As the new study shows, the results of the marshmallow test hold up under 21st-century machine learning analysis, says lead author William Hampton Ph.D., formerly of Temple University but now a post-doc at the University of St. Gallen in Switzerland. But, as he explains to Inverse, the new analysis shows that predicting financial success is far more complicated than the original experiment showed.

“With the marshmallow test, they’re saying here’s this trait, it’s predictive. And then over the years, other people have examined what other factors might be important,” he tells Inverse. “It wasn’t clear from the research whether gender was more important or ethnicity or education. The algorithm takes all the features in, and it ranks them.”

In his analysis, Hampton had a diverse sample of more than 2,500 American participants complete a delay discounting task online and collected a variety of other demographic information about them, including income. Running his analysis on the data to determine the best predictor of income, he found that delay discounting beat out age, ethnicity, and height as the best predictor. The top predictors, however, were education and occupational choice.

One of the major reasons for the discrepancy between Hampton’s findings and those of the original experiment is that the original had a major design flaw. In the original marshmallow test, all 50 participants were born to families capable of sending their children to a Stanford-sponsored daycare. Follow-up work has since shown that the predictive power of delay discounting is blunted when you control for societal inequality. In other words, it’s easier to delay a meal when you know for sure when you’ll be getting another one.

A ranking of the traits that were most correlated with income in Hampton's analysis 

Frontiers in Psychology

Hampton’s work elegantly weighs the importance of the other variables that contribute to high income against one another. His findings show that delay discounting is important, but it’s not quite as important as previous experiments may lead us to believe.

How Do We Stack Up Now?

Today, Hampton’s algorithm echoes the Marshmallow Test’s findings on a much larger scale, underscoring the importance of delay discounting using machine learning. What’s less clear, however, is whether we’ve actually gotten any better at delayed discounting over the years. Among the many criticisms of millennials is that they’re spoiled by instant gratification, but Hampton thinks it’s too early to jump to conclusions about them or their future financial success.

In a study published this year in Developmental Psychology, a review of recreations of the Marshmallow Test from the 80s (on the edge of millennial birth years) and again in the aughts showed that kids who took the test in 1980 were able to resist the marshmallow for one minute longer, on average, than the original participants. Those who took the test in 2000 lasted an average of two minutes longer, suggesting younger millennials were getting better at delayed discounting.

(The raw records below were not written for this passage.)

First-principles data

We ran r2SCAN on YAuO₃ (#11) and found that its static dielectric constant is 12.4. We ran r2SCAN on Hf3C2N (P-3m1) and found that its resistivity at 300 K (a) is 8.7 μΩ cm and its resistivity at 300 K (c) is 15 μΩ cm. We ran r2SCAN on AgGaSiS₄ (#82) (at 600 K) and found that its frequency below which heat is carried in 100 nm grains (50%) is 40 cm-1 and its frequency below which heat is carried in 100 nm grains (90%) is 112 cm-1. We ran r2SCAN on AgCuPtO₄ (#12) (at 600 K) and found that its lattice thermal conductivity is 2.9 W/(m K), its isotopically pure lattice thermal conductivity is 3.0 W/(m K), its lattice thermal conductivity in 100 nm grains is 2.5 W/(m K), its lattice thermal diffusivity is 0.92 mm²/s, its isochoric heat capacity is 3.22 MJ/(m³ K) and its heat capacity weighted anharmonic linewidth percent of frequency is 3.8. We ran HSE06 + SOC on hole carriers in SrGaGeH (#156) and found that its highest power factor over relaxation time (with a coefficient of at least 100 microvolt per K, 300 K) is 4.3 ×10¹⁰ W/(m K² s), its highest power factor over relaxation time (with a coefficient of at least 100 microvolt per K, 600 K) is 20 ×10¹⁰ W/(m K² s) and its highest power factor over relaxation time (with a coefficient of at least 100 microvolt per K, 900 K) is 44 ×10¹⁰ W/(m K² s). We ran r2SCAN on Mo2NiB2 (Immm) and found that its phonon energy below which half of the resistivity at 77 K lies is 24 meV. We ran PBEsol + SOC on SrIrGa₆ (#123) and found that its root mean square Fermi speed is 0.73 ×10⁶ m/s, its coupling weighted logarithmic mean phonon energy is 11 meV, its coupling weighted root mean square phonon energy is 15 meV, its lambda times mean square phonon energy is 110 meV², its phonon energy below which half of lambda lies is 12 meV and its highest phonon energy is 31 meV. We ran r2SCAN on InAlO₃ (#62) (at 300 K) and found that its lattice thermal conductivity within one 100 nm grain (a) is 4.5 W/(m K), its lattice thermal conductivity within one 100 nm grain (b) is 4.4 W/(m K) and its lattice thermal conductivity within one 100 nm grain (c) is 4.6 W/(m K).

The (001) surface plane of barium tungstate (P2_1/m) (14.6 Å thick layer) was studied in GGA-PBEsol, where its ionisation energy equals 6.52 eV.
Within GGA-PBEsol, neutral antisite Zn on the Te sublattice (ZnTe) in Zn4Se3Te (Amm2) (calculated in a cell of 32 atoms) (remark: doubtful: the moment doesn't fit the electron count, so bands are partly filled on this k-mesh) is found to have a net spin magnetic moment per cell of 1.778 μB and a maximum local spin moment of 0.201 μB.
A thin (110)-oriented layer of La3Zn2Al (~13 Å thick, outermost Al replaced by In) was studied in r²SCAN, where its computed E_gap equals 0.00 eV.
A neutral Ir vacancy in Hf5IrGa2 (Fmmm) (32-atom cell) was studied in r²SCAN, where its average DOS within approximately ±0.4 eV of the Fermi level equals 0.874 states/eV per atom.
Within HSE, Cu4SiGeTe6 (Cm) is found to have an average DOS within approximately ±0.4 eV of the Fermi level of 0.086 states/eV per atom and a mixing energy relative to Cu2GeTe3 and Cu2SiTe3 in the Imm2 structure of -0.205 meV per atom.
Within HSE, the (100) surface plane of plutonium oxyfluoride (P4/nmm) (5.9 Å thick layer) is found to have a net magnetization of 1.67 μ_B/atom.
S on the As site (SAs) in CuZnAs (Cmc2_1) (substituted fraction x = 1/8) was studied in r2SCAN+D3(BJ)-ATM, where its ΔE_sub equals 0.11 eV.
Se on the P site (SeP) (next to 3 Nb and 3 Ti) in TiNb3C2P2 (P3m1) (substituted fraction x = 1/8) was studied in GGA-PBEsol, where its average DOS within approximately ±0.4 eV of the Fermi level equals 0.308 states/eV per atom.
Within GGA-PBEsol, Sb substituting for Si in HfRh4Zn2Si (P4/mmm) (1 in 4) is found to have an average DOS within approximately ±0.4 eV of the Fermi level of 0.281 states/eV per atom.
Within LDA, a neutral Te vacancy (next to 3 Hf) in a sheet of Hf2PtSe4Te2 (27-atom cell) (remark: doubtful) is found to have an EA of 4.94 eV.
Within PBEsol+DMFT, the (101) surface plane of CaCoF4 (I4_1/a) (9.4 Å thick layer) is found to have a computed E_gap of 5.52 eV.
Within r2SCAN+D3(BJ)-ATM, a neutral Ir vacancy (site 3 of 3) in WIr2Rh (Amm2) (32-atom cell, from the pure elements) is found to have a defect formation enthalpy ΔHf of 2.76 eV.
Al substituting for Ga in ZnGa2Se4 (P-42m) (1 in 8) was studied in r²SCAN, where its a-axis lattice constant equals 5.461 Å, its unit-cell parameter c equals 5.631 Å, its average of the 4 shortest interatomic distances from the doping site equals 2.411 Å and its relative change in mean atomic volume equals -0.046 %.
Within LDA, the (11-20) surface plane of AlB2-type ScZn2 (6.4 Å thick layer) is found to have a WF of 4.32 eV.
Within BLYP, Fe5Al4Si (P4/mmm) is found to have a computed E_gap of 0.00 eV.
In on the Si site (InSi) in PuRu2Si2 (I4/mmm) (substituted fraction x = 1/10) was studied in OFR2, where its average DOS within approximately ±0.4 eV of the Fermi level equals 1.419 states/eV per atom, its spin polarization P close to the Fermi level equals 61.65 %, its net spin magnetic moment per cell equals 25.52 μB and its maximum local spin moment equals 4.981 μB.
DFT results

Compound & Functional & Frequency of the highest optical mode at the Γ point (LO–TO splitting included) [1/cm] \\
\hline
gadolinium aluminate perovskite & r2SCAN, with HSE06's ε∞ & 754 \\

DFT results

We ran r2SCAN+rVV10 and r2SCAN on PdSnS3 (space group C2/m) and found that its electron Fröhlich coupling constant is 0.353, its polaronic binding energy of a conduction electron is 10 meV, its conduction-band polaron mass is 0.45 m₀, its hole Fröhlich parameter αh is 0.620, its binding energy of the hole polaron is 18 meV and its h⁺ polaron eff. mass is 1.6 m₀.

| compound | case | method | remark | result |
|---|---|---|---|---|
| Br in place of one Si atom 0.6 Å below the Si-terminated hexagonal MoSi2(10-11) surface | off-site relaxation of Br | r2SCAN+rVV10 on rescaled rev-vdW-DF2 geometries | the same calculation in rev-vdW-DF2 missed its lab check on pure metals | ΔE for host + HBr(g) → host with Br replacing one Si + ½ H2(g) + Si(s) -0.50 eV; segregation energy ΔE_seg referenced to a like site 4.5 Å beneath the surface (negative values favour this site) -5.07 eV |
| single C-for-Ni substitution 0.3 Å under the mixed Ni–Si termination of NiSi(111) | carbon atom shifts off its nominal site on relaxing, crystal axes b < a < c | RPBE on rescaled rev-vdW-DF2 geometries | the same calculation in rev-vdW-DF2 missed its lab check on pure metals | energy of substituting carbon from gaseous CH4 less 2 H2 for nickel, with the removed atom going to ferromagnetic solid nickel 3.54 eV; segregation energy ΔE_seg referenced to a like site 4.0 Å beneath the surface (negative values favour this site) -0.83 eV |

Simulation summary

[r2SCAN+rVV10] C2/m Nb6C5(021) on Fm-3m RbF(100) (remark: this method failed a lab check: work of separation): ideal work of separation (W_sep) = 0.893 J/m²
[r2SCAN+rVV10 with HSE06 band edges] monoclinic Ga₂O₃(100) deposited on ZnTe(100): ΔE_v (film relative to the substrate) = -3.43 eV, ΔE_c (film relative to the substrate) = -1.29 eV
Calculated properties

Within r²SCAN, Cu₂S₂Se₂SiZn (No. 1) is found to have a hole mass (harmonic mean over directions) of 0.559 m_e.
CdMgSTe (No. 160) was studied in LDA, where its hole mass (harmonic mean over directions) equals 0.275 m_e.
Ge₂LiP₃ (No. 9) was studied in r²SCAN, where its hole mass (harmonic mean over directions) equals 0.286 m_e.
Within AM05, AgSSeY (No. 4) is found to have a hole mass (harmonic mean over directions) of 0.502 m_e.
Within optB88-vdW, Al₃As₂BP₂ (No. 35) is found to have a hole mass (harmonic mean over directions) of 0.339 m_e.
Ga5Al3Se7S (P3m1) (at 0.5 GPa) was studied in r2SCAN+D3(BJ), where its hole mass (harmonic mean over directions) equals 0.545 m_e.
C₄Cl₃CoGeO₄ (No. 146) (at 0.5 GPa) was studied in HSE06+D3(BJ) (remark: doubtful), where its hole mass (harmonic mean over directions) equals 8.760 m_e.
the lead tin magnesium telluride Pb₂Sn₂MgTe₅ (No. 160) was studied in r2SCAN-L, where its hole mass (harmonic mean over directions) equals 0.127 m_e.
Within r²SCAN, Mg₂Se₄Si (No. 164) is found to have a hole mass (harmonic mean over directions) of 4.139 m_e and a median energy of the optical transitions of 6.458 eV.
Within r²SCAN, SiGe (P-6m2) (+1.5% biaxial strain in the (10-10) plane) is found to have a hole mass (harmonic mean over directions) of 0.178 m_e, an energy relative to the unstrained cell of 5.623 meV/atom and a mean in-plane stress, positive in tension of 2.856 GPa.
Within BLYP, BGa₂N₃ (No. 44) is found to have a hole mass (harmonic mean over directions) of 0.502 m_e.
Within r2SCAN+D3(BJ), C₁₈H₁₆Cl₂N₄Pd (No. 2) (at 1.5 GPa) (remark: doubtful) is found to have a hole mass (harmonic mean over directions) of 4.878 m_e.
Within r2SCAN+D3(BJ), CH₇N₇O₄ (No. 7) (remark: doubtful) is found to have a hole mass (harmonic mean over directions) of 4.684 m_e.
Cd₅S₃Se₃Zn (No. 156) was studied in PBEsol+D3(BJ), where its hole mass (harmonic mean over directions) equals 0.217 m_e.
CCl3F3Si (C2/m) (at 3 GPa) was studied in LDA, where its hole mass (harmonic mean over directions) equals 2.023 m_e.
Fe₂O₁₂Te₃ (No. 14) was studied in HISS (remark: not the ground state; doubtful), where its hole mass (harmonic mean over directions) equals 2.092 m_e.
Compound, System, Theory, Result
aniline adsorbed on α-cristobalite SiO2(101) with 4.9 Si-CH3 per nm², molecularly adsorbed at 0.61 per nm², r²SCAN+rVV10, smallest H-acceptor separation among adsorbate-donated N-H···O hydrogen bonds 2.26 Å
"EtNH2 adsorbed on hydroxylated α-Al2O3(0001), with 15.3 bridging OH per nm²", molecularly adsorbed at 0.73 per nm², r²SCAN+rVV10, "shortest hydrogen bond donated by surface O-H groups, H···N distance 1.95 Å; largest-magnitude change in N-H bond length on adsorption (signed) 0.010 Å"
benzaldehyde adsorbed on β-Si3N4(0001) with 6.0 F and 6.0 NH per nm², molecularly adsorbed at 0.67 per nm², r²SCAN+rVV10, "shortest hydrogen bond donated by surface N-H groups, H···O distance 2.11 Å; largest change in d(C–C) from the free to the adsorbed molecule -0.012 Å"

Delay time has been increasing since the 1960s in subsequent recreations of the marshmallow test 

Developmental Psychology 

Hampton says that generational trends in delay discounting are outside of the scope of this particular study, but his best guess echoes the results of this new experiment: Don’t believe the gripes against millennials claiming they’re incapable of delayed gratification.

“Really your question is, ‘Are young people today higher discounters than the young people of the past?’” he muses. “I don’t think that’s been well established yet. That’s definitely something that you hear said a lot.”

This is an area of active research, he adds, so things may change as more studies emerge that correct, as his study did, the glaring design flaw of the original Marshmallow Test. Those studies will include a forthcoming paper of his own that investigates the effects of phone use on delay discounting in millennials.

For his part, Hampton would like to see his analysis used on data from a non-American sample to see whether his findings can be replicated cross-culturally. But the correlation, for now, is clear: good things come to those who wait.